4.  OTHER FUTURE WORK

   General Issues:

   (1)  Host Initialization Procedures

      When a host system boots or otherwise initializes, it needs
      certain network configuration information in order to communicate;
      e.g., its own IP address(es) and address mask(s).  In the case of
      a diskless workstation, obtaining this information is an essential
      part of the booting process.

      The ICMP Address Mask messages and the RARP (Reverse ARP) protocol
      each provide individual pieces of configuration information.  The
      working group felt that such piecemeal solutions are a mistake,
      and that a comprehensive approach to initialization would result
      in a uniform mechanism to provide all the required configuration
      information at once.  The HR working group recommends that a new
      working group be established to develop a unified approach to
      system initialization.

   (2)  Configuration Options

      Vendors, users, and network administrators all want host software
      that is "plug-and-play".  Unfortunately, the working group was
      often forced to require additional configuration parameters to
      satisfy interoperability, functionality, and/or efficiency needs
      [1.2.4 in either RFC].  The working group was fully aware of the
      drawbacks of configuration parameters, but based upon extensive
      experience with existing implementations, it felt that the
      flexibility was sometimes more important than installation
      simplicity.

      Some of the configuration parameters are forced for
      interoperability with earlier, incorrect implementations.  Very
      little can be done to ease this problem, although retirement of
      the offending systems will gradually solve it.  However, it would
      be desirable to re-examine the other required configuration
      options, in an attempt to develop ways to eliminate some of them.

   Link-Layer Issues:

   (2)  ARP Cache Maintenance

      "Proxy ARP" is a link-layer mechanism for IP routing, and its use
      results in difficult problems in managing the ARP cache.

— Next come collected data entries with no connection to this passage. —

Crystal & Space group & System & Functional & Remark & Result & lab value \\
\hline
Mo3PtTe5Se3 & Pm & - & rVV10 & - & crystallographic density Dx 7.514 g/cm^3; mean nearest-neighbour distance 2.667 angstrom; lattice parameter a 6.096 angstrom; cell length b 3.509 angstrom; c 14.04 angstrom; ∠(a, c) of the conventional cell 92.11 ° & - \\
TaNbB2 & Amm2 & - & DFT-PBEsol & - & wavenumber of the lowest-lying optical phonon at the Brillouin zone centre (negative if imaginary) 203.2 cm-1 & - \\
YBr & P-3m1 & 2D sheet, 3 layers & vdW-DF & - & work function Φ 4.4 eV & - \\
InAg & P-6m2 & Au_Ag, 1 in 18 & PW91 & - & D(E) averaged from about 0.4 eV below to about 0.4 eV above EF 0.337 states/eV per atom & - \\
(110) monoclinic In2Ge2O7 surface & - & 5.3 Å film & DFT-PBE & - & ionization energy 7.4 eV & - \\
NbLaO4 & I41/a & V_O^×, 24-atom cell & HSE06@PBE & - & calculated widest DOS gap near the Fermi level EF 3.687 eV; calculated electronic gap between occupied and empty levels 2.233 eV & NbLaO4 (C2/c): optical gap 4.35 eV (from a fit that allows for excitons, at an unstated temperature, by diffuse reflectance, on a powder) \\
ilmenite SnCdO3 & - & - & DFT-PBE & - & GH 41.31 GPa; E_Hill 111.9 GPa; second-order elastic constant C11 235.4 GPa; second-order elastic constant C12 120.2 GPa; second-order elastic constant C13 80.33 GPa; second-order elastic constant C33 160.5 GPa & - \\
(10-10) Ni2Ge surface & P63/mmc & 10.3 Å film & PET-OMat-S (machine-learned potential) & - & surface formation energy 1.6 J m⁻² & - \\
HfZnCu2Se4 & I-4 & Al_Zn, 1 in 4 & DFT-PBEsol & - & lattice parameter a 5.596 angstrom; c 11.46 angstrom; mean distance between the dopant and its 4 nearest neighbours 2.426 angstrom; lattice volume change on a per-atom basis 0.109 % & - \\
(100) CuSr2O2Br2 surface & I4/mmm & 8.0 Å film & DFT-PBE & - & work function Φ 5.3 eV & - \\
AlAs & - & Al_As^×, 32-atom cell, Al-rich & optB88-vdW & doubtful: it includes the strain energy of another functional's geometry & formation energy 2.5 eV & - \\
wurtzite ZnS & - & V_S^×, under -0.5% of biaxial strain in the (0001) plane, 36-atom cell, Zn-rich & PET-OMat-S (machine-learned potential) & - & formation energy 1.9 eV & - \\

      Even without proxy ARP, the management dynamics of the IP route

      cache interact in subtle ways with transport-layer dynamics;
      introducing routing via proxy ARP brings a third protocol layer
      into the problem, complicating the inter-layer dynamics still
      further.

      The algorithms for maintaining the ARP cache need to be studied
      and experimented with, to create more complete and explicit
      algorithms and requirements.

   (3)  FDDI Bit-order in MAC addresses

      On IEEE 802.3 or 802.4 LAN, the MAC address in the header uses the
      same bit-ordering as transmission of the address as data.  On
      802.5 and FDDI networks, however, the MAC address in the header is
      in a different bit-ordering from the equivalent 6 bytes sent as
      data.  This will make it hard to do MAC-level bridging between
      FDDI and 802.3 LAN's, for example, although gateways (IP routers)
      can still be used.

      The working group concluded that this is a serious but subtle
      problem with no obvious fix, and that resolving it was beyond the
      scope of the HR working group.

   IP-Layer Issues

   (4)  Dead Gateway Detection

      A fundamental requirement for a host is to be able to detect when
      the first-hop gateway has failed.  The early TCP/IP
      experimentation was based on the ARPANET, which provided explicit
      notification of gateway failure; as a result, dead gateway
      detection algorithms were not much considered at that time.  The
      very general guidelines presented by Dave Clark [RFC-816] are
      inadequate for implementors.  The first attempt at applying these
      guidelines was the introduction of universal gateway pinging by
      TOPS-20 systems; this quickly proved to be a major generator of
      ARPANET traffic, and was squelched.  The most widely used
      implementation of the Internet protocols, 4.2BSD, solved the
      problem in an extra-architectural manner, by letting the host
      wiretap the gateway routing protocol (RIP).  As a result of this
      history, the HR working group was faced with an absence of
      documentated techniques that a host conforming to the Internet
      architecture could use to detect dead gateways.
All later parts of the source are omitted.